Belfast Telegraph

Taoiseach Leo Varadkar hopes for united Ireland in his lifetime

Taoiseach Leo Varadkar (Niall Carson/PA)
Taoiseach Leo Varadkar (Niall Carson/PA)
Mark Edwards

By Mark Edwards

Taoiseach Leo Varadkar has said he would like to see a united Ireland in his lifetime.

The Irish premier (40) made the comments during a listener Q&A on Today FM on Friday Morning.

Asked if he would like to see a united Ireland on the Irish radio station, he replied: "I would, but only in accordance with the Good Friday Agreement so that is only in consent of the majority of people in Northern Ireland.

"That is really important stuff. Nobody should be forced into anything."

Mr Varadkar also said he has a good relationship with British Prime Minister Boris Johnson.

The pair had a "private one-on-one meeting" in Cheshire earlier this month in a last-ditch effort to break the Brexit deadlock.

"He is the guy you see... like he is personable, he's intelligent, he's witty - he is very normal.

"You can talk to him about stuff, you know. Some politicians are really hard to talk to... He's a little bit eccentric, a little bit alternative," he said.

The two leaders have been in regular contact as they try and thrash out a Brexit deal.

The Irish Unity debate has come to the fore as politicians on both sides of the Irish sea struggle to reconcile Brexit and honouring commitments made in the Belfast Agreement which brought peace to Northern Ireland.

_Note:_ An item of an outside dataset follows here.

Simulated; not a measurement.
{"material": "amorphous Sc₀.₈Nb₀.₂O₁.₇ on GaN", "family": "amorphous insulators on GaN and silicon carbide", "design": {"channel": "GaN", "host": "Sc", "guest": "Nb", "share": 0.2, "nitrogen": 0}, "what": "one periodic stack of amorphous Sc₀.₈Nb₀.₂O₁.₇ and GaN(0001), with two interfaces", "formula": "Ga120Nb8Sc32H18N120O77", "method": "Quenched from the melt with the learned potential PET-MAD, and partly relaxed in r²SCAN with the channel's inner planes held. The barriers use this stack's line-up, HSE06 edges for the channel, and dielectric-dependent PBE0 edges for the vibrating glass. The channel is two mirrored halves, whose backs are capped with hydrogen and face each other across a gap.", "check_against_measurements": {"summary": "Barriers for holes were compared with 18 photoemission values from three groups, mostly of simple oxides on GaN. A change of insulator within one group's values was 0.63 eV off, against 1.03 eV for predicting no change, but among the metal oxides alone it was hardly better than predicting no change. Barriers for electrons failed the same check (1.6 eV off, no better than no change), and oxynitrides, the interface's own dipole and the other properties are unchecked.", "properties": {"barrier for holes": {"bar": "missed, with an error in a change of 0.63 eV, where 0.5 was allowed and predicting no change gives 1.03", "least_change_taken_as_resolved": "0.65 eV"}}, "failed": {"barrier for electrons": "an error in a change of 1.63 eV, against a bar of 0.50 and 1.60 for predicting no change"}}, "known_limit": "Against 12 measured cases on GaN and SiC, ten of this method's conduction edges were within about 0.8 eV, as often high as low. MgO's was about 3 eV too low, and that of an oxide of Al and Ti 1.5 eV too high. So a change in the barrier for electrons between insulators was no better than predicting none.", "caveats": ["By our own rule, a cell is partly crystallised if its cations' strongest Bragg peak is over half a perfect crystal's. Glassy ones have 0.15 to 0.4 of it, and some lie between.", "The hybrid's gaps of these glasses can miss those of real films by about 2 eV either way. Silica's is 9.9 eV against a measured 8.9 (Afanas'ev and Stesmans, 2000), and MgO's barriers on GaN are 2.3 eV for holes and 0.1 for electrons, against a measured 1.2 and 2.8 (Supardan and colleagues, 2019)."], "quench_ps": 13.8, "partly_crystallised": false, "strongest_bragg_peak_of_the_cations": 0.312, "barriers_ev": {"electrons": 1.121, "holes": 1.297}, "r2scan_gap_at_one_k_point_ev": 2.095, "largest_force_left_ev_angstrom": 0.078, "structure_from_learned_potential": {"lattice_angstrom": [[9.567, 5.524, 0.0], [-9.567, 5.524, 0.0], [0.0, 0.0, 47.122]], "sites_fractional": [["Ga", 0.0056, 0.5037, 0.5979], ["Ga", 0.1699, 0.8356, 0.5964], ["Ga", 0.0013, 0.0013, 0.5938], ["Ga", 0.168, 0.3363, 0.593], ["Ga", 0.3357, 0.6709, 0.596], ["Ga", 0.3349, 0.1662, 0.5949], ["Ga", 0.4989, 0.4979, 0.5955], ["Ga", 0.6603, 0.8297, 0.5946], ["Ga", 0.5016, 0.0023, 0.5952], ["Ga", 0.6695, 0.3341, 0.5951], ["Ga", 0.8367, 0.6707, 0.5949], ["Ga", 0.8354, 0.1677, 0.5942], ["N", 0.1682, 0.6688, 0.5827], ["N", 0.3339, 0.9998, 0.5817], ["N", 0.1683, 0.1677, 0.5811], ["N", 0.337, 0.5053, 0.5817], ["N", 0.4992, 0.8359, 0.5812], ["N", 0.5022, 0.333, 0.5816], ["N", 0.6665, 0.6657, 0.5822], ["N", 0.8304, 0.9979, 0.5817], ["N", 0.6691, 0.1683, 0.5816], ["N", 0.8383, 0.5026, 0.5829], ["N", 0.0036, 0.8342, 0.5816], ["N", 0.9996, 0.3361, 0.5816], ["Ga", 0.1665, 0.6667, 0.5409], ["Ga", 0.3332, 0.9995, 0.5404], ["Ga", 0.1672, 0.1666, 0.5399], ["Ga", 0.3345, 0.5015, 0.5402], ["Ga", 0.4995, 0.8335, 0.5401], ["Ga", 0.5003, 0.3332, 0.5403], ["Ga", 0.6666, 0.6662, 0.5404], ["Ga", 0.8326, 0.9995, 0.5401], ["Ga", 0.6667, 0.1667, 0.5402], ["Ga", 0.8346, 0.5002, 0.5409], ["Ga", 0.0009, 0.8331, 0.5402], ["Ga", 0.9996, 0.3341, 0.5402], ["N", 0.0, 0.5, 0.5267], ["N", 0.1667, 0.8333, 0.5267], ["N", 0.0, 0.0, 0.5267], ["N", 0.1667, 0.3333, 0.5267], ["N", 0.3333, 0.6667, 0.5267], ["N", 0.3333, 0.1667, 0.5267], ["N", 0.5, 0.5, 0.5267], ["N", 0.6667, 0.8333, 0.5267], ["N", 0.5, 0.0, 0.5267], ["N", 0.6667, 0.3333, 0.5267], ["N", 0.8333, 0.6667, 0.5267], ["N", 0.8333, 0.1667, 0.5267], ["Ga", 0.0, 0.5, 0.4852], ["Ga", 0.1667, 0.8333, 0.4852], ["Ga", 0.0, 0.0, 0.4852], ["Ga", 0.1667, 0.3333, 0.4852], ["Ga", 0.3333, 0.6667, 0.4852], ["Ga", 0.3333, 0.1667, 0.4852], ["Ga", 0.5, 0.5, 0.4852], ["Ga", 0.6667, 0.8333, 0.4852], ["Ga", 0.5, 0.0, 0.4852], ["Ga", 0.6667, 0.3333, 0.4852], ["Ga", 0.8333, 0.6667, 0.4852], ["Ga", 0.8333, 0.1667, 0.4852], ["N", 0.1667, 0.6667, 0.4716], ["N", 0.3333, 1.0, 0.4716], ["N", 0.1667, 0.1667, 0.4716], ["N", 0.3333, 0.5, 0.4716], ["N", 0.5, 0.8333, 0.4716], ["N", 0.5, 0.3333, 0.4716], ["N", 0.6667, 0.6667, 0.4716], ["N", 0.8333, 1.0, 0.4716], ["N", 0.6667, 0.1667, 0.4716], ["N", 0.8333, 0.5, 0.4716], ["N", 0.0, 0.8333, 0.4716], ["N", 1.0, 0.3333, 0.4716], ["Ga", 0.1667, 0.6667, 0.4301], ["Ga", 0.3333, 1.0, 0.4301], ["Ga", 0.1667, 0.1667, 0.4301], ["Ga", 0.3333, 0.5, 0.4301], 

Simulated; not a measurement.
{"material": "amorphous SiO₂/largely crystalline HfO₂ with an oxide layer of 50% Ca and 50% Ga", "family": "dipole layers between amorphous silica and largely crystalline hafnia", "design": {"dopant": "Ca", "codopant": "Ga", "share": 50}, "added_cations_1e14_per_cm2": {"Ca": 3.63, "Ga": 3.63}, "method": "Learned potentials made this structure. NEP89 quenched the two films, and PET-MAD relaxed them, and then, with every mass set to 25 u, melted the middle of the stack at 5000 K, held it at 3200 K for 4.5 ps, cooled it to 1400 K in 9 ps and then to 100 K, and relaxed it. r²SCAN at 500 eV (PAW, Γ point, dipole correction) then relaxed it for up to 12 steps, towards 0.12 eV/Å. Atoms tagged 0 stayed where the potentials put them, and those tagged 2 moved as one body. The undoped stacks' and crystalline oxides' values were calculated beforehand in the DFT code, with the same PAW files. A threshold shift is the vacuum step of a blank, which is the same stack with a layer of HfO₂, less this stack's.", "check_against_measurements": "This method missed its check: for six elements, differences between mean shifts were 0.32 V off, where 0.25 was allowed and predicting no change gives 0.44. That supports a large change's direction, and not its size. The other quantities are unchecked. No measured shift was compared for Ca. No measured shift was compared for Ga.", "limits": "There is no silicon channel, gate metal or fixed charge, and the layer was put at the interface by hand. The potentials have no explicit long-range electrostatics. PET-MAD's energies favour large dipoles more than r²SCAN's do, so it probably exaggerates differences between layers. The slab's free faces can set its gap. The melt's height is fixed by an assumed volume for each oxide, which the added thickness mostly repeats.", "note": "This is one small glass. Its step scatters from glass to glass by 0.6 to 1.2 V, depending on the layer, so only the mean of many is a prediction. A state's shares are as the DFT code divides it among the atoms, and another division would give other shares.", "zero_of_the_shifts": "The blank only adds HfO₂ to HfO₂, which should shift nothing, yet its vacuum step lies 0.26 ± 0.05 V from that of the stack with no layer, for an unknown cause. So the zero of these shifts is unsure by about that much, and those from the blank were mostly more negative than the measured ones.", "threshold_shift_of_all_cells_V": {"mean": -0.454, "standard_error": 0.081, "cells": 127, "mean_from_the_stack_with_no_layer": -0.193}, "r2SCAN": {"vacuum_step_hafnia_less_silica_eV": -1.386, "slab_gap_eV": 4.066, "highest_filled_state_shares": {"Si": 0.0, "O": 0.95, "Hf": 0.03, "Ca": 0.01, "Ga": 0.01}, "lowest_empty_state_shares": {"Si": 0.0, "O": 0.49, "Hf": 0.49, "Ca": 0.01, "Ga": 0.02}, "threshold_shift_V": -0.409, "largest_force_left_eV_per_angstrom": 0.074, "dopants": {"Ca": {"effective_coordination_number": 4.71, "oxygen_bond_angstrom": 2.363, "share_of_its_oxygens_on_Si": 0.35, "share_of_its_oxygens_on_Hf": 0.59}, "Ga": {"effective_coordination_number": 3.89, "oxygen_bond_angstrom": 1.854, "share_of_its_oxygens_on_Si": 0.45, "share_of_its_oxygens_on_Hf": 0.36}}, "Si_O_Si_bridges": 43, "oxygens_on_one_Si": 10, "O_O_bonds": 0}, "structure_from_the_learned_potentials": {"cell_angstrom": [10.5, 10.5, 29.0], "elements": "Si O O Si O O Si O O O O O O O O O O O Si Si O Si O O O O Si Si O O Si O O Si Si O Si O Si Si O O O O Si Si O O O O O O O Si Si O O O Si Si Si O O Si O O O Si O O O Si O O O O Hf O O O O Hf O O O O Hf O O O O O O Hf O Hf O O Hf O O O O Hf Hf Hf Hf Hf O Hf Hf Hf Hf O Hf Hf Hf O Hf O O O O Hf O Hf O O O O O O O O O O Hf O O Hf O Hf O O O Ca Ca O Ga O O O O Ca Ga Ga O O O Ga O Ca", "tags": "001001101000110110010000100110111011001001111000011011011100100101110101111211211112112222121222212212221121211121221122111221112212122211222112111111111111111111", "positions_angstrom": [[9.808, 4.388, 6.262], [6.827, 3.411, 8.056], [9.582, 6.77, 12.364], [0.954, 9.727, 6.71], [6.502, 7.398, 5.714], [4.893, 6.687, 10.145], [2.898, 4.41, 9.242], [2.878, 5.903, 8.618], [8.562, 7.487, 10.071], [0.759, 0.532, 5.724], [5.803, 4.938, 6.266], [9.678, 7.114, 7.718], [5.365, 7.737, 12.623], [4.406, 0.294, 11.569], [9.866, 4.404, 7.877], [3.067, 8.366, 9.451], [1.018, 3.713, 12.99], [4.779, 7.23, 7.551], [6.358, 0.833, 6.698], [8.607, 0.6, 11.429], [8.28, 4.0, 5.868], [10.03, 7.358, 6.155], [0.396, 3.266, 5.77], [7.738, 0.859, 7.597], [6.337, 4.218, 10.554], [0.888, 8.255, 6.029], [6.811, 3.658, 6.46], [9.915, 6.858, 10.813], [2.078, 9.742, 11.381], [4.859, 0.7, 7.414], [0.149, 4.146, 9.239], [2.91, 7.124, 11.798], [5.513, 2.491, 12.334], [3.263, 0.778, 7.848], [5.82, 3.308, 9.311], [2.558, 4.225, 10.845], [3.914, 7.117, 8.894], [10.159, 9.804, 7.732], [5.716, 1.195, 11.36], [6.037, 6.415, 6.909], [4.265, 3.652, 8.875], [1.227, 8.582, 13.893], [5.852, 1.775, 9.852], [1.584, 3.855, 8.544], [4.535, 6.711, 11.746], [0.844, 1.93, 6.575], [7.196, 6.24, 8.068], [6.655, 10.052, 5.717], [10.175, 5.834, 5.588], [2.147, 1.754, 11.763], [10.312, 5.463, 10.116], [2.39, 1.992, 7.138], [0.677, 7.814, 10.502], [2.919, 0.559, 11.004], [7.415, 8.677, 6.111], [6.995, 0.221, 11.621], [0.198, 3.042, 10.461], [3.059, 0.92, 9.441], [9.21, 0.554, 8.244], [8.287, 7.394, 8.486], [1.449, 3.198, 11.517], [6.299, 2.237, 5.853], [8.869, 8.301, 5.467], [2.176, 8.234, 10.823], [10.222, 1.77, 7.774], [7.157, 4.237, 13.198], [8.806, 1.924, 12.321], [5.96, 4.069, 12.148], [7.6, 8.695, 7.753], [8.982, 0.644, 9.843], [2.43, 9.941, 7.378], [6.557, 1.755, 16.487], [5.54, 2.779, 19.253], [9.393, 9.8, 11.994], [6.128, 5.536, 19.861], [6.31, 9.086, 23.522], [5.781, 4.359, 18.116], [9.838, 5.329, 19.911], [2.812, 9.089, 23.524], [2.519, 1.242, 18.435], [7.131, 7.04, 14.688], [1.626, 8.277, 15.842], [1.193, 4.906, 17.966], [4.557, 6.683, 21.52], [7.978, 6.021, 17.354], [10.414, 0.823, 14.488], [4.555, 2.686, 23.096], [9.809, 6.647, 23.481], [1.059, 9.408, 21.711], [2.809, 3.834, 23.533], [1.662, 7.525, 17.807], [6.306, 1.393, 23.467], [4.898, 6.396, 17.708], [2.809, 0.023, 21.99], [1.051, 1.438, 21.511], [6.311, 0.024, 21.994], [4.555, 1.433, 21.51], [3.67, 8.878, 15.925], [9.81, 0.028, 21.997], [9.81, 9.091, 23.528], [9.681, 0.026, 19.811], [4.56, 9.406, 21.705], [8.059, 1.437, 21.514], [4.561, 7.94, 23.1], [2.938, 5.936, 17.392], [7.292, 2.083, 19.573], [1.056, 2.686, 23.101], [2.011, 3.009, 17.57], [6.304, 3.834, 23.523], [0.798, 6.601, 19.368], [8.07, 6.21, 19.344], [8.056, 9.461, 18.811], [8.062, 7.94, 23.101], [6.812, 7.93, 19.46], [6.307, 5.274, 22.0], [2.808, 5.275, 22.006], [4.864, 7.371, 19.525], [2.882, 6.192, 19.654], [1.06, 7.942, 23.106], [9.807, 1.395, 23.471], [1.65, 10.028, 16.9], [6.445, 3.376, 16.472], [9.558, 10.188, 17.205], [9.809, 5.277, 22.007], [8.062, 6.686, 21.519], [0.488, 0.468, 18.346], [7.824, 3.934, 18.855], [6.684, 0.114, 19.843], [8.06, 4.16, 21.714], [8.063, 9.408, 21.708], [7.381, 8.944, 17.026], [2.809, 6.647, 23.477], [7.517, 1.421, 15.127], [2.805, 1.392, 23.462], [1.058, 4.161, 21.719], [6.312, 6.644, 23.471], [8.388, 7.553, 16.009], [4.087, 9.054, 18.852], [4.554, 4.157, 21.708], [8.057, 2.688, 23.101], [9.806, 3.837, 23.533], [3.706, 10.258, 17.357], [2.672, 6.445, 15.483], [1.055, 6.688, 21.523], [9.504, 7.768, 19.071], [7.637, 8.093, 12.734], [0.673, 6.057, 13.795], [7.593, 1.352, 17.712], [8.918, 0.231, 15.587], [10.356, 7.084, 15.703], [5.172, 0.95, 16.612], [4.798, 5.206, 12.397], [8.837, 9.193, 14.573], [4.943, 7.332, 14.865], [8.166, 2.85, 13.782], [0.551, 2.589, 14.439], [3.76, 4.058, 17.573], [9.49, 3.494, 14.884], [1.839, 2.838, 15.68], [10.373, 9.679, 13.512], [0.084, 2.31, 17.904], [9.214, 4.038, 17.092]]}, "structure_after_r2SCAN": {"cell_angstrom": [10.5, 10.5, 29.0], "elements": "Si O O Si O O Si O O O O O O O O O O O Si Si O Si O O O O Si Si O O Si O O Si Si O Si O Si Si O O O O Si Si O O O O O O O Si Si O O O Si Si Si O O Si O O O Si O O O Si O O O O Hf O O O O Hf O O O O Hf O O O O O O Hf O Hf O O Hf O O O O Hf Hf Hf Hf Hf O Hf Hf Hf Hf O Hf Hf Hf O Hf O O O O Hf O Hf O O O O O O O O O O Hf O O Hf O Hf O O O Ca Ca O Ga O O O O Ca Ga Ga O O O Ga O Ca", "tags": "001001101000110110010000100110111011001001111000011011011100100101110101111211211112112222121222212212221121211121221122111221112212122211222112111111111111111111", "positions_angstrom": [[9.808, 4.388, 6.262], [6.827, 3.411, 8.056], [9.696, 6.84, 12.343], [0.954, 9.727, 6.71], [6.502, 7.398, 5.714], [4.902, 6.674, 10.126], [2.904, 4.413, 9.225], [2.878, 5.903, 8.618], [8.592, 7.493, 10.068], [0.759, 0.532, 5.724], [5.803, 4.938, 6.266], [9.678, 7.114, 7.718], [5.45, 7.78, 12.538], [4.434, 0.34, 11.589], [9.866, 4.404, 7.877], [3.114, 8.394, 9.443], [1.085, 3.812, 12.949], [4.779, 7.23, 7.551], [6.358, 0.833, 6.698], [8.646, 0.686, 11.414], [8.28, 4.0, 5.868], [10.03, 7.358, 6.155], [0.396, 3.266, 5.77], [7.738, 0.859, 7.597], [6.355, 4.242, 10.541], [0.888, 8.255, 6.029], [6.811, 3.658, 6.46], [9.977, 6.88, 10.784], [2.102, 9.778, 11.352], [4.859, 0.7, 7.414], [0.167, 4.157, 9.228], [2.949, 7.163, 11.79], [5.55, 2.542, 12.351], [3.263, 0.778, 7.848], [5.824, 3.322, 9.315], [2.588, 4.257, 10.825], [3.914, 7.117, 8.894], [10.159, 9.804, 7.732], [5.751, 1.24, 11.389], [6.037, 6.415, 6.909], [4.265, 3.652, 8.875], [1.356, 8.698, 13.778], [5.864, 1.796, 9.87], [1.595, 3.854, 8.524], [4.58, 6.733, 11.729], [0.844, 1.93, 6.575], [7.196, 6.24, 8.068], [6.655, 10.052, 5.717], [10.175, 5.834, 5.588], [2.176, 1.791, 11.763], [10.344, 5.478, 10.1], [2.39, 1.992, 7.138], [0.733, 7.832, 10.435], [2.953, 0.597, 11.006], [7.415, 8.677, 6.111], [7.042, 0.279, 11.651], [0.235, 3.057, 10.45], [3.081, 0.939, 9.44], [9.21, 0.554, 8.244], [8.287, 7.394, 8.486], [1.485, 3.236, 11.498], [6.299, 2.237, 5.853], [8.869, 8.301, 5.467], [2.215, 8.27, 10.804], [10.222, 1.77, 7.774], [7.237, 4.31, 13.146], [8.859, 2.025, 12.266], [6.008, 4.112, 12.144], [7.6, 8.695, 7.753], [8.964, 0.699, 9.823], [2.43, 9.941, 7.378], [6.738, 1.938, 16.34], [5.812, 3.063, 19.061], [9.48, 9.897, 11.921], [6.398, 5.782, 19.691], [6.584, 9.352, 23.357], [6.103, 4.625, 17.892], [10.093, 5.571, 19.741], [3.086, 9.355, 23.359], [2.777, 1.432, 18.299], [7.306, 7.182, 14.566], [1.842, 8.462, 15.705], [1.466, 5.103, 17.845], [4.831, 6.95, 21.354], [8.077, 6.204, 17.227], [10.556, 0.938, 14.388], [4.829, 2.952, 22.931], [10.083, 6.913, 23.316], [1.333, 9.674, 21.545], [3.083, 4.1, 23.368], [1.904, 7.722, 17.65], [6.58, 1.659, 23.301], [5.152, 6.646, 17.519], [3.083, 0.289, 21.825], [1.325, 1.704, 21.346], [6.585, 0.29, 21.828], [4.829, 1.699, 21.345], [3.859, 9.074, 15.76], [10.084, 0.294, 21.831], [10.084, 9.357, 23.363], [9.933, 0.256, 19.67], [4.834, 9.672, 21.54], [8.333, 1.703, 21.349], [4.835, 8.206, 22.935], [3.199, 6.14, 17.251], [7.543, 2.337, 19.403], [1.33, 2.952, 22.936], [2.309, 3.208, 17.452], [6.578, 4.1, 23.358], [1.068, 6.818, 19.212], [8.327, 6.477, 19.203], [8.304, 9.719, 18.65], [8.336, 8.206, 22.936], [7.061, 8.186, 19.287], [6.581, 5.54, 21.834], [3.082, 5.541, 21.841], [5.127, 7.597, 19.358], [3.16, 6.412, 19.492], [1.334, 8.208, 22.94], [10.081, 1.661, 23.306], [1.861, 10.214, 16.763], [6.629, 3.551, 16.273], [9.788, 10.443, 17.096], [10.083, 5.543, 21.842], [8.336, 6.952, 21.353], [0.737, 0.696, 18.211], [8.111, 4.141, 18.66], [6.948, 0.365, 19.699], [8.334, 4.426, 21.548], [8.337, 9.675, 21.543], [7.647, 9.183, 16.84], [3.083, 6.913, 23.312], [7.652, 1.524, 14.983], [3.079, 1.658, 23.296], [1.332, 4.427, 21.553], [6.586, 6.91, 23.306], [8.58, 7.698, 15.868], [4.3, 9.257, 18.694], [4.828, 4.423, 21.543], [8.331, 2.954, 22.935], [10.08, 4.103, 23.368], [3.907, 10.448, 17.198], [2.88, 6.633, 15.341], [1.329, 6.954, 21.358], [9.752, 7.998, 18.869], [7.746, 8.177, 12.613], [0.905, 6.207, 13.7], [7.779, 1.538, 17.556], [9.036, 0.34, 15.493], [10.543, 7.174, 15.623], [5.347, 1.146, 16.462], [4.838, 5.241, 12.393], [9.024, 9.306, 14.472], [5.136, 7.494, 14.8], [8.292, 2.968, 13.749], [0.686, 2.689, 14.405], [4.037, 4.286, 17.392], [9.622, 3.581, 14.864], [2.03, 2.988, 15.579], [10.517, 9.814, 13.4], [0.372, 2.554, 17.829], [9.635, 4.348, 17.019]]}, "run_times": ["melt and quench of 2 cells with the learned potential PET-MAD, 64 runs (162 atoms): 1,924 to 5,153 s each on 4 vCPUs (AMD EPYC, Intel Xeon).", "r²SCAN relaxation, 127 runs (162 atoms): 104 to 951 s each on 16 vCPUs (AMD EPYC, Intel Xeon).", "HSE06 single point, 4 runs (162 atoms): 453 to 1,264 s each on 16 vCPUs (AMD EPYC, Intel Xeon)."]}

Sinn Fein vice president Michelle O'Neill said earlier this week that a border poll will happen sooner than anticipated due to the Brexit upheaval.

Sinn Fein have previously said they wanted a border poll on a United Ireland within five years, but Ms O’Neill said Brexit could see it happening sooner.

A recent poll, published by Lord Ashcroft in September, found that 45% of those surveyed would want to stay in the UK, while 46% said they would vote to leave and join the Republic of Ireland.

The figures break down to 51% to 49% for unification when those who don't know and others who say they would not vote are excluded.

However, unionists and loyalist have begun mobilising to oppose the Prime Minister's Brexit deal agreed with the EU earlier this month.

Proponents of the union have said the deal would cut Northern Ireland off from Britain and eventually lead to a united Ireland.

Loyalists in Belfast held a meeting on Monday night to warn Boris Johnson that they "will not tolerate an economic united Ireland".

Spokesman Jamie Bryson said there is “immense anger” within loyalism around the current proposed Brexit deal.

"If this deal passes, there will be mass resistance from the unionist community," Mr Bryson said. "There are many different views on what form it will take."

The PSNI Chief Constable Simon Byrne said any Brexit deal - that threatens the union between GB and NI could lead to civil disorder from loyalists quarters.